• _Exercise A_
Check each statement against the extract on farmyard manure and potatoes, giving yes or no and quoting the deciding words exactly: (i) The series of experiments numbered seven. (ii) With f.y.m., the interactions between the fertilizer nutrients were large. (iii) Most of the experimental sites were low in K.
• _Exercise B_
According to the extract on farmyard manure and potatoes, what effect did f.y.m. have on the response to N applied alone?

• _Text block_
Published online by Cambridge University Press:  27 March 2009

D. A. Boyd
Affiliation:
Rothamsted Experimental Station

Extract

Farmyard manure affected the response of the potato crop to fertilizers similarly in seven series of experiments (sixty-two in all) at Rothamsted, and in the West Midlands and north of England.

In the absence of f.y.m. there were large interactions between each of the fertilizer nutrients, but with f.y.m. the interactions were small. These interactions appear to have been ignored by previous workers, who claimed that N responses ar unaffected by dressings of f.y.m. In fact, f.y.m. increased the response to N applied alone, but decreased the N response where basal P and K fertilizers were also applied. For P the results were similar to those for N.

Most of the experimental sites were low in K, and K responses were very large, especially in the presence of basal NP fertilizer. Farmyard manure greatly reduced the response to K, particularly in presence of basal NP fertilizer.

• _Data records_
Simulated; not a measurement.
{"formula": "Li2BaAsH", "space_group": "Cmcm", "property": "relaxed structure and formation energy", "method": {"name": "r²SCAN", "program": "dft", "known_error": "On compounds other than oxides and halides in our tests, it missed measured formation enthalpies by 0.06 eV per atom and volumes by 1.6% on average. Its competing phases and elements may have used any of our builds. Put on one zero, their energies agreed within 0.13 meV per atom in nine of ten, but about one magnetic run in fifty ended in another state."}, "notes": ["A learned potential took the relaxation's first steps, and DFT finished it. No distortion of lower symmetry was looked for, except any that an order of spins or orbitals brings, so the crystal may be unstable against one.", "The hull is built from a list of measured and predicted phases of these elements, in the same method. Most of those were relaxed by a learned potential and then loosely by DFT, which in a few left the potential's cell as it was.", "The formation energy leaves out zero-point energy, which matters with so much hydrogen.", "The formation energy is relative to bcc Li, bcc Ba, black As (not its usual form) and H₂ molecules.", "Our list of phases has no other structure of this formula, so none was compared.", "The gap in r²SCAN is typically 20 to 30% too narrow, by our tests."], "values": {"formation_energy_eV_per_atom": -0.91, "energy_above_hull_meV_per_atom": 0, "cohesive_energy_eV_per_atom": 2.99, "band_gap_eV": 1.51, "gap_is_direct": true, "least_direct_gap_eV": 1.51, "density_g_per_cm3": 4.01, "volume_Å3_per_atom": 18.79, "magnetic_order": "none", "dimensions_of_bonding": 3, "is_polar": false, "nearest_neighbours_Å": {"Li–H": 2.02, "Li–As": 2.64, "Ba–H": 2.96}, "neighbours": {"Li": "1 H at 2.02 Å and 3 As (2 at 2.64 and 1 at 2.69 Å) [LiHAs₃ tetrahedron, uneven bonds]", "Ba": "4 H at 2.96 Å, 3 As (1 at 3.28 and 2 at 3.39 Å) and 6 Li (4 at 3.38 and 2 at 3.39 Å) [2 more As at 4.03 Å]", "As": "6 Li (4 at 2.64 and 2 at 2.69 Å) and 3 Ba (1 at 3.28 and 2 at 3.39 Å)", "H": "2 Li at 2.02 Å (180° apart) and 4 Ba at 2.96 Å"}, "shortest_distances_of_other_pairs_Å": {"Li–Li": 2.73, "Ba–Ba": 3.98}, "lowest_mixture_of_other_formulas": [{"formula": "Li4BaAs2", "space_group": "R-3m", "share_of_atoms": 0.467, "formation_energy_eV_per_atom": -0.99, "structure_is_from": "OQMD"}, {"formula": "LiBaH3", "space_group": "Pm-3m", "share_of_atoms": 0.333, "formation_energy_eV_per_atom": -0.627, "structure_is_from": "the Materials Project"}, {"formula": "LiBaAs", "space_group": "P6_3/mmc", "share_of_atoms": 0.2, "formation_energy_eV_per_atom": -1.184, "structure_is_by_analogy": true}], "energy_above_that_mixture_meV_per_atom": -2}, "structure": {"cell": {"a": 4.389, "b": 11.716, "c": 7.308}, "sites": [["Li", "8f", 0, 0.1675, 0.0635], ["Ba", "4c", 0, 0.4327, 0.25], ["As", "4c", 0, 0.7126, 0.25], ["H", "4a", 0, 0, 0]], "relaxed_in": "r²SCAN", "before_relaxation": {"source": "a calculated one from the Alexandria database", "space_group": "Cmcm", "cell": {"a": 4.413, "b": 11.748, "c": 7.337}, "sites": [["Li", "8f", 0, 0.1663, 0.0636], ["Ba", "4c", 0, 0.4323, 0.25], ["As", "4c", 0, 0.7123, 0.25], ["H", "4a", 0, 0, 0]]}}, "notes_on_the_results": {"notes": ["Through its 3 As and 1 H, Li shares edges with 3 Li and 5 Ba, and corners with 10 Li (Li–H/As–Li 113 to 180°) and 3 Ba. Through its 3 As and 4 H, Ba shares faces with 2 Ba, edges with 10 Li and 2 Ba, and corners with 6 Li and 8 Ba.", "The relaxed crystal is itself among the listed phases, one from Alexandria.", "No moments survive from a start with parallel spins.", "The band gap is direct, at the zone-boundary point k = (0, 1, 0). Here k is in the reciprocal axes of the conventional cell."]}, "run_times": {"relaxation_and_ground_state": ["The learned potential PET-MAD, first guess at the structure, which DFT may not use (10 atoms): 11 s on 4 vCPUs (Intel Xeon).", "r²SCAN single point, 2 runs (10 atoms): 7 s (48 k-points, spin-polarised) and 9 s (240 k-points) on 4 vCPUs (AMD EPYC).", "r²SCAN relaxation (10 atoms, 48 k-points, 5 steps): 7 s on 4 vCPUs (AMD EPYC).", "r²SCAN single point with band energies, 2 runs (10 atoms, 48 k-points): 6 s (bands at 9 k-points) and 20 s (bands at 76 k-points) on 4 vCPUs.", "Together these used 4.0 vCPU-minutes."]}}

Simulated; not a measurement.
{"formula": "La3AlSe6", "space_group": "Cmc2_1", "property": "relaxed structure and formation energy", "method": {"name": "r²SCAN+rVV10", "program": "dft", "known_error": "On compounds with a large volume per atom in our tests, it missed measured formation enthalpies by 0.06 eV per atom and volumes by 1.7% on average. Its competing phases and elements may have used any of our builds. Put on one zero, their energies agreed within 0.13 meV per atom in nine of ten, but about one magnetic run in fifty ended in another state."}, "notes": ["A learned potential took the relaxation's first steps, and DFT finished it. No distortion of lower symmetry was looked for, except any that an order of spins or orbitals brings, so the crystal may be unstable against one.", "The hull is built from a list of measured and predicted phases of these elements, in the same method. Most of those were relaxed by a learned potential and then loosely by DFT, which in a few left the potential's cell as it was.", "A label such as La1 counts that element's sites, in the structure's order.", "The formation energy is relative to double hcp La, fcc Al and trigonal Se.", "Our list of phases has no other structure of this formula, so none was compared.", "The gap in r²SCAN+rVV10 is typically 20 to 30% too narrow, by our tests."], "structure": {"cell": {"a": 11.627, "b": 14.387, "c": 6.975}, "sites": [["La", "4a", 0, 0.1023, 0], ["La", "8b", 0.1838, 0.3998, 0.0842], ["Al", "4a", 0, 0.3016, 0.6285], ["Se", "4a", 0, 0.2821, 0.2888], ["Se", "4a", 0, 0.4577, 0.7604], ["Se", "8b", 0.1613, 0.0272, 0.2925], ["Se", "8b", 0.163, 0.2379, 0.79]], "relaxed_in": "r²SCAN+rVV10", "before_relaxation": {"source": "a calculated one from the Alexandria database", "space_group": "Cmc2_1", "cell": {"a": 11.699, "b": 14.539, "c": 7.013}, "sites": [["La", "4a", 0, 0.1029, 0], ["La", "8b", 0.1841, 0.3994, 0.0802], ["Al", "4a", 0, 0.3023, 0.6276], ["Se", "4a", 0, 0.2836, 0.2854], ["Se", "4a", 0, 0.4582, 0.7597], ["Se", "8b", 0.1611, 0.0245, 0.291], ["Se", "8b", 0.163, 0.2378, 0.7892]]}}, "values": {"formation_energy_eV_per_atom": -2.014, "energy_above_hull_meV_per_atom": 24, "cohesive_energy_eV_per_atom": 5.28, "band_gap_eV": 2.17, "gap_is_direct": true, "least_direct_gap_eV": 2.17, "density_g_per_cm3": 5.22, "volume_Å3_per_atom": 29.17, "magnetic_order": "none", "dimensions_of_bonding": 3, "is_polar": true, "nearest_neighbours_Å": {"Al–Se": 2.39, "La–Se": 2.91}, "neighbours": {"La1 and La2": "7 Se at 2.91 to 3.28 Å", "Al": "4 Se (3 at 2.39 and 1 at 2.43 Å) [AlSe₄ tetrahedron, angles 100 to 119°]", "Se1 and Se4": "1 Al at 2.39 Å and 3 La at 3.03 to 3.28 Å", "Se2": "1 Al at 2.43 Å and 4 La (2 at 3.21 and 2 at 3.22 Å)", "Se3": "4 La at 2.91 to 3.01 Å"}, "shortest_distances_of_other_pairs_Å": {"La–Al": 3.86}, "lowest_mixture_of_other_formulas": [{"formula": "La9Al5Se21", "space_group": "R3", "share_of_atoms": 0.7, "formation_energy_eV_per_atom": -1.901, "structure_is_from": "the Materials Project"}, {"formula": "La2Se3", "space_group": "Pnma", "share_of_atoms": 0.3, "formation_energy_eV_per_atom": -2.356, "structure_is_by_analogy": true}], "energy_above_that_mixture_meV_per_atom": 24}, "notes_on_the_results": {"notes": ["Through its 7 Se, La1 shares edges with 8 La and 1 Al, and corners with 2 La and 1 Al. Through its 7 Se, La2 shares a face with 1 La, edges with 5 La and 1 Al, and corners with 5 La and 3 Al. Through its 4 Se, Al shares edges with 3 La, and corners with 7 La.", "The relaxed crystal is itself among the listed phases, one from Alexandria.", "No moments survive from a start with parallel spins.", "The band gap is direct, at the zone-boundary point k = (0, 1, 0). Here k is in the reciprocal axes of the conventional cell."]}, "run_times": {"relaxation_and_ground_state": ["The learned potential PET-MAD, first guess at the structure, which DFT may not use (20 atoms): 17 s on 4 vCPUs (AMD EPYC).", "r²SCAN+rVV10 single point (20 atoms, 16 k-points, spin-polarised): 51 s on 4 vCPUs (AMD EPYC).", "r²SCAN+rVV10 single point (20 atoms, 64 k-points): 20 s on 16 vCPUs (AMD EPYC).", "r²SCAN+rVV10 relaxation (20 atoms, 16 k-points, 6 steps): 18 s on 16 vCPUs (AMD EPYC).", "r²SCAN+rVV10 single point with band energies, 2 runs (20 atoms, 16 k-points): 26 s (bands at 26 k-points) and 33 s (bands at 46 k-points) on 16 vCPUs (AMD EPYC).", "Together these used 30 vCPU-minutes."]}}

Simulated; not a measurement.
{"formula": "P4ON6", "space_group": "Pnnm", "property": "point defect", "of": {"defect": "Si on N's site", "site": ["N", "4g", 0.1021, 0.137, 0]}, "method": {"name": "r²SCAN supercell at one k-point, searched from several starting structures in PBEsol, corrected for its size, and set against HSE06's band edges", "program": "VASP 6.6.1, with our DFT code for the band edges and the permittivity, and pydefect 0.10.1 for the correction", "known_error": "Twenty-four acceptors' levels were 0.26 eV from measured ones on average, and mostly too deep; formation energies were 0.5 eV off for Schottky and Frenkel pairs, nearly all in halides, and a like calculation of neutral oxygen vacancies was 0.8 eV off."}, "notes": ["The remaining notes are on the crystal's structure and ground state.", "The gap in r²SCAN is typically 20 to 30% too narrow, by our tests."], "caution": "Some of these results are doubtful; see the notes after them.", "values": {"stable_charges": null, "transition_levels": null, "formation_energy_with_fermi_level_at_valence_band_top_eV": null, "formation_energy_with_fermi_level_in_mid_gap_eV": null}, "structure": {"cell": {"a": 6.115, "b": 6.859, "c": 6.839}, "sites": [["P", "4e", 0, 0, 0.1859], ["P", "4g", 0.2057, 0.36, 0], ["O", "2c", 0, 0.5, 0], ["N", "4g", 0.1021, 0.137, 0], ["N", "8h", 0.1754, 0.8795, 0.2986]], "relaxed_in": "r²SCAN", "starting_structure": "a calculated one from the Materials Project"}, "ground_state": {"method": "r²SCAN", "program": "our DFT code", "energy_above_hull_meV_per_atom": 0, "magnetic_order": "none"}, "notes_on_the_results": {"notes": ["Charges from +3 to −1 were calculated, in a supercell of 88 atoms whose images lie 11.5 Å apart. There, at one mean-value k-point, away from Γ, VASP relaxed 17 defect structures with PBEsol, and then, with r²SCAN, the best at each charge that the defect held. A relaxation stops, often at its first step in the second functional, once it is predicted to gain under 4 meV more in the first or 8 meV in the second, and that gain is counted. One that runs out of steps may have up to 50 meV left. The size correction (after Kumagai and Oba) uses a static permittivity of 6.0 to 7.6 by axis. Of two sites it is on the one that is lowest at a charge of −1, by 0.67 eV in PBEsol. Its other charges were started only there, and on another site its levels may differ.", "The band edges are HSE06's, by our DFT code, 6.0 eV apart. Aligned by the mean electrostatic potential, HSE06's valence-band top lies 0.65 eV below r²SCAN's, and its conduction-band bottom 0.26 eV above r²SCAN's, whose gap is 5.11 eV with the supercell's settings. Unless it is said below, a deep level stays put while those edges move, so its depth changes by that edge's shift.", "The defect's levels aren't settled, since at a charge of +2 the whole cell rearranged. Started from the same rearrangement, the perfect supercell gains nothing that matters in PBEsol, so the rearrangement is the defect's own, and reaches too far for this cell.", "The study goes on without counting those runs of the defect, so none of the numbers below is settled. As the Fermi level rises through the gap, the defect's charge goes from +3 to 0, then −1. (+3/0) lies 1.82 eV above the valence-band top and 4.20 eV below the conduction-band bottom. It takes more than one electron at once (negative U), and there the charge +2 lies 1.95 eV higher and +1 lies 0.50 eV higher. (0/−1) lies 2.03 eV above the valence-band top and 3.99 eV below the conduction-band bottom. A missing state could only deepen the acceptor level.", "At a charge of −1, it has 3 P at 2.18 to 2.25 Å, where N had 3 P at 1.66 to 1.70 Å, and lies 1.1 Å off the site, and 4 N atoms have moved 0.7 Å off their sites. At a charge of 0, with one unpaired electron and 63% of the atoms' spin on one Si, it has 3 P at 2.14 to 2.21 Å, where N had 3 P at 1.66 to 1.70 Å, and lies 0.7 Å off the site, and 2 N atoms have moved 0.8 to 1.0 Å away from the defect's site. At a charge of +3, it has 3 N at 1.89 to 2.11 Å, where N had 3 P at 1.66 to 1.70 Å (of which 3 P are now 2.99 to 4.53 Å away), and lies 3.0 Å off the site, and one P atom has moved 1.1 Å away from the defect's site.", "Formation energy, not settled: 6.07 eV with the Fermi level in mid-gap (1.59 eV at the valence-band top and 3.06 eV at the conduction-band bottom), with chemical potentials, counted from the elements at 0 K, of −2.90 eV for Si and −0.68 eV for N, in equilibrium with elemental P, solid PON from the Materials Project and solid Si₅O(PO₄)₆ from the Materials Project. By these energies the crystal can't form from N₂ and O₂ at 1000 K and 1 bar (−1.03 eV for N and −1.10 eV for O), so the growth that needs the least of those gases is taken, whether or not it is the best.", "At a charge of 0 the defect can capture an electron from the conduction-band bottom, which frees 3.99 eV. Its luminescence isn't settled, since its levels aren't, so these numbers are only for information. The atoms then move, by 6.9 amu^½ Å in mass-weighted distance, and give 1.20 eV to phonons, so the emission peaks at 2.79 eV. Of that relaxation, 0.29 eV is the correction for the cell's size, mostly for the ions' polarisation beyond it. The motion and its forces are only those within the cell. By the forces that set off that motion, the phonons' mean energy is 66 meV, and so the Huang–Rhys factor is 18. That makes the band 0.66 eV wide at half its height in the cold, and 0.72 eV at 300 K. The two states' parabolas cross 1.6 eV up, which is the classical barrier to capture without light. Any error in HSE06's gap passes into these energies.", "At a charge of +3, +2 and +1 at least one starting structure didn't settle, or rearranged the whole cell, and is left out.", "These further numbers aren't settled. Another state at a charge of +2 isn't counted, since the whole cell rearranged. If it is counted, then by r²SCAN's own states, at +3, +2, +1, 0 and −1, the uncounted state at a charge of +2 misses being stable by 0.65 eV.", "At a charge of +3 it has moved so far that it is really an interstitial beside a vacancy. Only the nearest neighbours are listed, so longer bonds may be left out."]}, "run_times": {"this_property": ["Our DFT code, r²SCAN single point (22 atoms, 36 k-points): 8 s on 4 vCPUs (AMD EPYC).", "Our DFT code, HSE06 single point with band energies (22 atoms, 3×3×3 k-mesh, bands at 7 k-points): 84 s on 16 vCPUs (AMD EPYC).", "Our DFT code, r²SCAN single point with band energies (22 atoms, 90 k-points, bands at 4 k-points): 13 s on 4 vCPUs (AMD EPYC).", "Our DFT code, r²SCAN DFPT Γ-point phonons, permittivity and Born charges with their ground state (22 atoms, 36 k-points, further k-points of its own for the field's response): 30 s on 16 vCPUs (AMD EPYC).", "pydefect, finite-size charge corrections, 22 runs: 2 to 3 s each on 4 vCPUs (AMD EPYC), summing to 45 s.", "Its runs, timed or not, include those on the perfect crystal, and any on an element, but not those behind its hull of competing phases."]}}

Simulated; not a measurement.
{"material": "amorphous Mg₅₂Al₃₅Si₁₃ oxide", "family": "silicate, aluminate and oxynitride glasses", "design": {"Al": 35, "Mg": 52, "Sr": 0, "La": 0, "Y": 0, "Sc": 0, "Ta": 0, "Ti": 0, "nitrogen": 0}, "nominal_atomic_percent": {"Mg": 22.56, "Al": 15.18, "Si": 5.64, "O": 56.62}, "method": "One small cell of this glass, which a learned potential quenched from the melt. r²SCAN in the DFT code relaxed the atoms without spin, in a cell whose volume the potential had set, and HSE06 was run on the result. A gap lies between a cell's highest filled and lowest empty levels at Γ, so tail and defect states count. The formation energy is from the elements' crystals and O₂ and N₂ molecules, with no correction. The quench is many orders of magnitude faster than any real melt's, and the glass has no hydrogen or pores, so a deposited film may be denser or lighter. This composition may crystallise or unmix when it is really melted.", "check_against_measurements": "None of these values has been checked against measurements.", "atoms_in_the_cell": {"Al": 12, "Mg": 18, "O": 46, "Si": 5}, "shows_crystalline_order": false, "formation_energy_ev_per_atom": -2.975, "r2scan_gap_ev": 4.084, "hse06_gap_ev": 5.163, "relaxation": {"converged": true, "steps": 4, "energy_change_ev": -0.049, "largest_force_left_ev_per_angstrom": 0.055}, "structure_from_the_learned_potential": {"cubic_cell_side_angstrom": 9.874, "positions_angstrom": {"Al": [[2.06, 8.032, 0.828], [9.554, 8.629, 2.995], [0.803, 3.55, 9.725], [7.474, 6.844, 8.192], [4.035, 5.072, 4.916], [9.341, 6.224, 5.407], [1.543, 4.022, 6.429], [6.592, 4.97, 5.541], [6.662, 5.571, 1.288], [8.727, 3.851, 7.537], [9.177, 1.058, 8.858], [0.477, 7.997, 8.042]], "Mg": [[5.593, 4.409, 8.679], [3.858, 9.868, 6.793], [1.571, 3.517, 3.437], [3.942, 1.029, 1.159], [4.929, 7.386, 0.061], [4.646, 3.183, 2.981], [5.794, 2.267, 6.322], [6.478, 9.165, 1.816], [2.385, 1.035, 4.296], [4.522, 7.316, 3.178], [8.613, 1.271, 3.542], [1.863, 6.24, 2.833], [1.229, 1.07, 1.718], [6.954, 7.652, 4.822], [2.988, 6.335, 7.821], [9.653, 6.013, 0.43], [1.019, 1.129, 6.763], [3.505, 4.862, 0.935]], "O": [[0.844, 7.318, 6.34], [3.43, 7.918, 6.757], [4.538, 3.171, 7.629], [6.875, 5.695, 9.395], [1.78, 7.407, 9.066], [2.679, 7.441, 4.218], [2.849, 5.165, 6.188], [7.646, 6.51, 6.415], [5.728, 8.87, 3.829], [6.052, 7.175, 1.742], [5.599, 0.599, 7.517], [0.418, 5.327, 3.84], [2.465, 9.667, 1.021], [9.04, 7.187, 8.805], [5.246, 9.568, 0.247], [1.406, 4.692, 1.085], [4.37, 0.955, 5.067], [8.339, 5.301, 1.871], [0.598, 7.571, 1.814], [1.965, 9.626, 5.678], [1.592, 2.633, 5.36], [7.005, 3.982, 7.027], [1.905, 3.619, 8.203], [8.882, 7.617, 4.311], [3.227, 4.759, 3.379], [6.98, 1.252, 4.757], [3.318, 6.997, 1.541], [5.384, 1.268, 2.598], [5.296, 3.774, 4.938], [9.812, 4.775, 6.441], [9.36, 3.047, 3.063], [0.572, 0.269, 3.411], [6.304, 8.121, 8.409], [7.587, 0.529, 9.303], [0.19, 9.68, 8.011], [0.293, 1.896, 0.224], [4.2, 5.718, 9.123], [2.706, 2.089, 2.672], [9.274, 4.388, 9.118], [9.262, 2.187, 7.481], [7.942, 4.967, 4.438], [5.436, 4.362, 1.563], [8.211, 9.566, 2.388], [5.409, 6.262, 4.85], [2.744, 1.224, 7.811], [3.52, 2.708, 0.135]], "Si": [[2.229, 8.028, 5.654], [3.268, 2.605, 8.415], [8.935, 4.593, 3.214], [5.635, 0.624, 4.089], [6.224, 9.726, 8.782]]}}, "structure_relaxed_by_dft": {"cubic_cell_side_angstrom": 9.874, "positions_angstrom": {"Al": [[2.056, 8.035, 0.832], [9.543, 8.634, 2.991], [0.81, 3.552, 9.727], [7.48, 6.843, 8.205], [4.029, 5.069, 4.912], [9.35, 6.228, 5.405], [1.55, 4.013, 6.437], [6.592, 4.958, 5.539], [6.665, 5.565, 1.29], [8.737, 3.845, 7.536], [9.187, 1.062, 8.853], [0.486, 7.995, 8.059]], "Mg": [[5.592, 4.402, 8.671], [3.857, 0.004, 6.795], [1.572, 3.52, 3.439], [3.933, 1.039, 1.143], [4.935, 7.382, 0.055], [4.642, 3.18, 2.967], [5.771, 2.261, 6.313], [6.477, 9.167, 1.803], [2.367, 1.027, 4.298], [4.521, 7.315, 3.174], [8.591, 1.275, 3.519], [1.862, 6.242, 2.83], [1.23, 1.077, 1.718], [6.946, 7.672, 4.83], [2.993, 6.332, 7.822], [9.661, 6.008, 0.435], [1.039, 1.125, 6.786], [3.505, 4.865, 0.914]], "O": [[0.852, 7.314, 6.357], [3.441, 7.917, 6.759], [4.532, 3.17, 7.621], [6.876, 5.685, 9.393], [1.785, 7.387, 9.076], [2.667, 7.442, 4.228], [2.841, 5.168, 6.184], [7.639, 6.513, 6.42], [5.713, 8.877, 3.824], [6.053, 7.174, 1.732], [5.608, 0.593, 7.507], [0.424, 5.325, 3.84], [2.458, 9.671, 1.016], [9.038, 7.201, 8.82], [5.242, 9.563, 0.232], [1.414, 4.696, 1.08], [4.35, 0.963, 5.057], [8.342, 5.307, 1.879], [0.599, 7.568, 1.82], [1.967, 9.621, 5.688], [1.601, 2.632, 5.37], [7.015, 3.971, 7.022], [1.903, 3.617, 8.203], [8.879, 7.63, 4.326], [3.23, 4.763, 3.369], [6.955, 1.257, 4.748], [3.316, 6.995, 1.54], [5.371, 1.259, 2.592], [5.292, 3.773, 4.935], [9.821, 4.773, 6.441], [9.364, 3.051, 3.066], [0.559, 0.279, 3.407], [6.312, 8.118, 8.415], [7.597, 0.526, 9.296], [0.205, 9.676, 8.027], [0.308, 1.897, 0.212], [4.211, 5.721, 9.115], [2.703, 2.088, 2.685], [9.288, 4.392, 9.109], [9.271, 2.182, 7.467], [7.941, 4.963, 4.439], [5.428, 4.371, 1.567], [8.201, 9.564, 2.38], [5.407, 6.262, 4.863], [2.75, 1.211, 7.842], [3.525, 2.726, 0.136]], "Si": [[2.234, 8.027, 5.667], [3.266, 2.606, 8.423], [8.937, 4.595, 3.217], [5.612, 0.629, 4.084], [6.232, 9.724, 8.777]]}}, "run_times": ["a learned potential's quench at 7 K/ps in LAMMPS, 4 melts to a run, 4 runs (399 to 403 atoms): 3,732 to 5,650 s each on 4 vCPUs (AMD EPYC, Intel Xeon).", "a learned potential's quench of 6 small cells in LAMMPS (81 atoms): 307 s on 4 vCPUs (Intel Xeon).", "r²SCAN relaxation, 6 runs (78 to 81 atoms): 10 to 44 s each on 16 vCPUs (AMD EPYC, Intel Xeon).", "r²SCAN single point, 6 runs (78 to 81 atoms): 6 to 17 s each on 16 vCPUs (AMD EPYC, Intel Xeon).", "HSE06 single point, 6 runs (78 to 81 atoms): 13 to 25 s each on 16 vCPUs (AMD EPYC, Intel Xeon)."]}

• _Response area A_
(i) Yes: "seven series of experiments"
(ii) No: "with f.y.m. the interactions were small"
(iii) Yes: "Most of the experimental sites were low in K"

• _Response area B_
It increased the response.